Perhaps, not surprisingly, larger firms appeared to give larger bonuses.
Roughly 21% of respondents in large firms said they expected bonuses of 11% to 20% of their base pay.
That compared to 4% of respondents at medium sized firms.
Similarly, 43% of respondents from firms with less than $5 billion in assets said they expected bonuses of 5% or less of base pay.
For medium sized and large sized firms the percentages were 15% and 14%, respectively.
"Benefits and additional incentives should be added,'' said a portfolio manager and independent director at a Baltimore fund firm.
Last year, the average salary of the managers and executives surveyed by Money Management Executive was $151,900. That was up 5.4% from the average of $144,100 the respondents reported for.
The average pay in 2007: $131,100.
For 2011, the executives and managers surveyed indicate they expect their bonuses to work out to 44% of the size of their base salary.
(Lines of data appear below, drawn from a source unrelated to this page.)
DFT results

Within r2SCAN with HSE06 band edges, a N-for-S substitution in CuAlSeS [I2_12_12_1] (remark: further charges may be stable) is found to have an unpaired electron count at charge 0 of 1 and an unpaired electron count at charge -1 of 0.00.

Pb migration by the vacancy mechanism in PbZrO3 [Pbam] (charge: 2, path: the easiest that leads in all three directions) was studied in r2SCAN on a learned potential's paths, where its activation energy for migration in all three dimensions equals 3.02 eV.

Within r2SCAN with HSE06 band edges, F on O's site in Ba3CdTa2O9 [P-3m1] (site 6i at 0.18 0.82 0.69, in the growth that favours it most) (remark: further charges may be stable) is found to have a defect formation energy E^f for a mid-gap Fermi level of -0.02 eV.

A neutral missing Zn atom in ordered ZnSe0.8S0.2 [R3m] (3a site (0, 0, 0.2), Zn-rich conditions) was studied in DFT (r2SCAN), where its E_f (unrelaxed) equals 3.87 eV and its ΔM_tot equals 0.0 Bohr magnetons.

Within DFT (r2SCAN), La5Ti4O15 (lanthanum titanium oxide) [P-3c1] is found to have a μ_0M of 0.040 T and a spin polarization at the Fermi level of 88 %.

The (110) surface of Ta2O5 [Pbam] (ending in O over O and Ta) was studied in DFT (r2SCAN), where its energy of filled surface states above the top of the valence band equals 1.17 eV and its isotropic part of the surface stress tensor (positive for tension) equals 0.4 N/m.

Within r2SCAN+rVV10, the (21-30) surface of wurtzite InP [P63mc] (ending in InP over InP) is found to have a surface relaxation Δz of the outer In atoms (relative to the slab center, outward positive) of -0.52 angstrom and a surface relaxation Δz of the outer P atoms (relative to the slab center, outward positive) of 0.20 angstrom.

Within DFT (r2SCAN), the BaMnAsF (100) surface [P4/nmm] (BaMnAsF-terminated, with BaMnAsF beneath) is found to have a surface relaxation Δz of the outer As atoms (relative to the slab center, outward positive) of -0.05 angstrom, a surface relaxation Δz of the outer Ba atoms (relative to the slab center, outward positive) of -0.10 angstrom, a surface relaxation Δz of the outer Mn atoms (relative to the slab center, outward positive) of -0.35 angstrom and a surface relaxation Δz of the outer F atoms (relative to the slab center, outward positive) of 0.09 angstrom.

Within r2SCAN with HSE06 band edges, a Li-for-Cd substitution in CdPdF6 (cadmium palladium fluoride) [R-3] (remark: further charges may be stable) is found to have a FWHM at 300 K of the luminescence from electron capture by a centre of charge 0 of 0.52 eV.

Within r2SCAN+U+rVV10, the (10-13) surface of TiBr2 [P-3m1] (ending in Br over Br, Ti and Br) is found to have a magnetic moment within the atomic spheres of the uppermost Ti atoms of 1.60 Bohr magnetons.

B on Si's site next to Bi on Si's site in diamond cubic Si [Fd-3m] was studied in hybrid DFT (HSE06), where its association energy for Fermi energy at the valence band edge (> 0 is attractive) equals 0.60 eV, its association energy for Fermi energy at mid-gap (> 0 is attractive) equals 0.60 eV, its association energy for Fermi energy at the conduction band edge (> 0 is attractive) equals 0.56 eV and its association energy for neutral defects (> 0 is attractive) equals 1.70 eV.

Within hybrid DFT (HSE06), Cl on O's site in M-type LuTaO4 [C2/c] (site 8f at 0.16 0.29 0.66) (remark: further charges may be stable) is found to have an ε(+/−) − E_v of 4.48 eV and an E_c − ε(+/−) of 1.24 eV.

Within hybrid DFT (HSE06), a (010) slab of BaVO2(AsO4) [P2_1/c] (O-terminated, with Ba beneath, from the bulk band edges) is found to have an electron affinity (EA) of 3.4 eV.

A missing S atom in wurtz-stannite Li2CdSnS4 (under growth conditions most conducive to the defect, on the 2a site at (0, 0.68, 0.63)) was studied in r2SCAN with HSE06 band edges (remark: further charges may be stable), where its formation energy in the +2 charge state with the Fermi level at the valence band maximum equals -1.15 eV, its formation energy in the +1 charge state with the Fermi level at the valence band maximum equals 0.04 eV, its formation energy in the 0 charge state with the Fermi level at the valence band maximum equals 1.08 eV, its formation energy in the -1 charge state with the Fermi level at the valence band maximum equals 4.38 eV and its formation energy in the -2 charge state with the Fermi level at the valence band maximum equals 7.91 eV.

A random alloy of Bi2Te2Se0.4S0.6 [R-3m] was studied in hybrid DFT (HSE06), where its theoretical bandgap energy equals 0.7 eV.

A missing Y atom in strontium yttrium oxide [Fd-3m] was studied in r2SCAN with HSE06 band edges, where its unpaired electron count at charge +1 equals 0.00, its unpaired electron count at charge 0 equals 1, its unpaired electron count at charge -1 equals 0.00, its unpaired electron count at charge -2 equals 1 and its unpaired electron count at charge -3 equals 0.00.

Interstitial H in LaSbO4 [P21/c] was studied in r2SCAN with HSE06 band edges (remark: further charges may be stable), where its ε(+/−) − E_v equals 3.71 eV and its E_c − ε(+/−) equals 1.25 eV.

An I-for-Te substitution in hexagonal gallium telluride was studied in r2SCAN+rVV10 with HSE06 band edges (remark: further charges may be stable), where its zero-phonon line energy E_ZPL for capture of a hole by the defect with charge -1 equals 0.59 eV, its E_rel (h⁺ capture at q = -1) equals 0.44 eV, its average phonon energy for hole capture in charge state -1 equals 12 meV, its lower bound on the HR factor for hole capture at charge -1 equals 35.1 and its classical activation energy for non-radiative capture of a hole by the defect with charge -1 equals 0.01 eV.

Within hybrid DFT (HSE06), the ordered CuIn0.5Ga0.5Te2 (101) surface [I-4] (Te-terminated, with Ga beneath, from the bulk band edges) is found to have an electron affinity (EA) of 4.0 eV.

Within r2SCAN+rVV10, the C45H27EuO6 (001) surface [P1] (H-terminated, with H, H (out of HC), C, C, half a plane of H, C (out of HC) and C beneath) is found to have an electron work function of 4.3 eV.

A (111) slab of Sr5CaO6 (strontium calcium oxide) [C2/m] (Sr2O2-terminated, with SrCaO2 beneath, from the bulk band edges) was studied in DFT (r2SCAN), where its E_vac − E_VBM equals 4.0 eV.

A (010) slab of Nb-Rh compound NbRh2 [Cmmm] (Rh-terminated, with Nb beneath) was studied in DFT (r2SCAN), where its electron work function equals 4.7 eV.

Within DD-RSH-CAM, a N-for-O substitution in Ba2NdSbO6 [R-3] (remark: further charges may be stable; 4f levels left out) is found to have an ε(0/−) − E_v of 3.39 eV and an E_c − ε(0/−) of 3.74 eV.

Within DD-RSH-CAM, the H interstitial in ordered Ga1.5Al0.5O3 [R-3] is found to have an ε(+/−) − E_v of 6.12 eV and an E_c − ε(+/−) of 0.64 eV.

Notably, the most satisfied group were those individuals on the lower end of the ranks of the fund firms surveyed.
More than half (52%) of the managerial and staff respondents said they were either satisfied (49%) or very satisfied (3%).
By contrast, only 46% of senior vice president executive vice president vice president and equivalent titles were satisfied (38%) or very satisfied (8%).
And least satisfied? Those in the C-suite or on a board of directors. Forty four percent were either satisfied (35%) or very satisfied (9%).